I know, so cliché.
And I’m totally aware that I need to write all about my trip to L.A. It was a trip filled with incredible memories. But since this visit is linked to many things I still can’t talk about, I want to share what I’ve learned instead. Here’s the first thing. NO MATTER what happens from this day forward, this has been a journey of a lifetime.
I mean, I was in Hollywood.
Two days before my trip, I made a conscious effort to take the time and ground myself, focus on the reasons for this visit. The day before I left, I repacked my suitcase just like I repacked my frame of mind. I was going to be me. I was going to wear what I normally wore, present myself as the person that I am – A mother, a writer, an advocate of strong, independent women, a humble author (who hasn’t made any lists), trustworthy friend.
TRIPLE SHOCKER: I only brought ONE purse for the entire trip, didn’t change it for dinner, brought only ONE pair of sunglasses (ask those who know me), walked around Rodeo drive in a T-shirt (okay, I lie a little bit. A nice t-shirt).
And despite finding my ABSOLUTELY FAVORITE store from Paris right on Melrose Avenue and going a little crazy – the trip to L.A. was a deeply personal learning experience for me.
And then I ran a simple little test. As part of keeping up with social media, I had to post stuff about my trip. I waited. And waited. And waited. For “friends” to text me, send me a message. I’ve been waiting for months.
Oh yes, back to the lesson.
What I learned is that people can be genuine and kind without expecting anything in return. For the first time in my life, the tables were turned, and I didn’t know how to deal with it, really. When you’re constantly making an effort to fit into a world that is totally out of your element, it gets so exhausting. I’ve always been on the giving end, investing end, working end, keeping up end. And then, without anything at all, there were people that weekend who were sharing opportunities, new friends who were looking out for me, involving me, trusting me. And I didn’t have to try too hard, didn’t have to constantly keep up.
It’s different at work, you know. You do your job, you do it ten steps ahead of everyone else, and you get recognized. Rewarded. Respected. As a person, it does nothing to your self-worth. Your success is never really indicative of who you are as a person.
But your friends, those in your inner circle, they kind of do.

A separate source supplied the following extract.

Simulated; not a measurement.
{"formula": "MnNiAs", "space_group": "P-62m", "property": "surface energy and work function", "of": {"face": "(0 0 0 1)", "terminations": ["Mn3As, with Ni3As2 at 1.88 Å beneath it as cut", "Ni3As2, with Mn3As at 1.88 Å beneath it as cut"]}, "method": {"name": "r²SCAN on a slab", "program": "dft", "known_error": "In our r²SCAN tests on four faces of Fe and Ni, work functions were 0.25 to 1.0 eV too low, and Fe's mean surface energy matched measurement; other magnets' are untested."}, "notes": ["The slab was started in the crystal's magnetic order, and no other was tried at the face.", "The surface stress is rough: in our test on one face of a metal, it went from 0.8 to 1.9 N/m with the mesh and the thickness.", "The moments are sizes, for each element's outermost atoms, however deep those lie. Each is within a sphere whose radius is about 0.4 of its atom's shortest bond, so a change in that bond at the face changes the value by that alone.", "The slab's two sides differ, so its energy and stress are their means, and any pair of numbers is in the order of the terminations.", "The slab is bare and stoichiometric. A learned potential (PET-OMat) chose its cut and starting positions, from which r²SCAN relaxed it, with its middle held. A reconstruction may have been missed, and no other thickness was tried.", "The remaining notes are on the crystal's structure and ground state.", "A real form can lie above another if it is made at high pressure or temperature. DFT can also misrank two forms, as r²SCAN puts rutile above anatase, and hcp Co above bcc.", "r²SCAN can give a metal moments that are too large, or that the real one lacks, and can choose the wrong order.", "r²SCAN's large moments on Mn made several metals' volumes over 5% too large in our tests."], "caution": "The crystal's structure or ground state is in some doubt; see the notes after the results.", "values": {"mean_surface_energy_J_per_m2": 1.32, "work_function_eV": [4.17, 5.12], "mean_tensile_surface_stress_averaged_over_directions_N_per_m": 1.6, "outer_atoms_move_out_from_slab_middle_A": [{"Mn": -0.16, "As": 0.25}, {"Ni": -0.27, "As": 0.17}], "moment_within_spheres_of_topmost_atoms_μB": [{"Mn": 4.0}, {"Mn": 3.78}], "their_moment_within_spheres_in_the_crystal_μB": [{"Mn": 3.79}, {"Mn": 3.79}]}, "structure": {"cell": {"a": 6.155, "c": 3.751}, "sites": [["Mn", "3f", 0.414, 0, 0], ["Ni", "3g", 0.7525, 0, 0.5], ["As", "1a", 0, 0, 0], ["As", "2d", "1/3", "2/3", 0.5]], "relaxed_in": "r²SCAN", "starting_structure": "a calculated one from the Materials Project", "slab": {"atoms": 54, "thickness_A": 11.3, "surface_cell": {"a": 6.17, "b": 10.64, "gamma": 90.0}}}, "ground_state": {"method": "r²SCAN", "program": "dft", "energy_above_hull_meV_per_atom": 18, "magnetic_order": "antiferromagnetic"}, "notes_on_the_results": {"notes": ["The cut breaks 27.4 Mn–Ni (2.80 to 2.91 Å), 18.3 Mn–As (2.63 to 2.64 Å) and 9.1 Ni–As (2.41 to 2.42 Å) bonds per nm², for the two new faces together.", "The remaining notes are on the crystal's structure and ground state.", "The crystal lies 18 meV per atom above another structure of this formula, one built by analogy with a form of MnNiSb, in space group F-43m.", "A non-collinear magnetic order, of which none was calculated, is likely to be lower.", "In its magnetic order, a distortion shifts atoms by up to 0.01 Å, which is averaged out in the structure that is given."]}, "run_times": {"this_property": ["The learned potential PET-OMat, first guess at the structure, which DFT may not use (18 atoms): 7 s on 4 vCPUs (AMD EPYC).", "The learned potential PET-OMat, screening and relaxations of candidate slabs, 3 runs (at most 96 atoms): from 27 s (1 face) to 2.4 min (9 faces) on 16 vCPUs, summing to 3.7 min.", "r²SCAN relaxation in a fixed cell (90 atoms, 16 k-points, spin-polarised, cell with vacuum, 6 steps): 9.2 min on 16 vCPUs (AMD EPYC).", "r²SCAN single point (90 atoms, 36 k-points, spin-polarised, cell with vacuum): 3.8 min on 32 vCPUs (AMD EPYC).", "r²SCAN single point (18 atoms, 1,008 k-points, spin-polarised): 3.5 min on 16 vCPUs (Intel Xeon 6975P-C).", "r²SCAN relaxation in a fixed cell, 2 runs (spin-polarised, cell with vacuum, 5 steps): 69 s (18 atoms, 60 k-points) and 2.3 min (54 atoms, 24 k-points) on 16 vCPUs (AMD EPYC).", "r²SCAN single point, 4 runs (spin-polarised): from 60 s (18 atoms, 135 k-points, cell with vacuum) to 3.7 min (54 atoms, 54 k-points, cell with vacuum) on 16 vCPUs (AMD EPYC), summing to 7.5 min.", "Together these used 9.4 vCPU-hours.", "These runs were for 3 cuts of its faces together."]}}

And that’s what life has taught me through this “back door” experience. That friendships and connections are born, not made, not forced. That you should gravitate towards those that enrich your life. It may be one single person. It may be five, or ten. It will never be a thousand. And that to me, after this trip, is super-duper okay.
And so to that person, to these people, to L.A. and the places we visited, the really cool experiences, I THANK YOU from the bottom of my heart. The doors you’ve opened up will never be taken for granted. And I will never forget.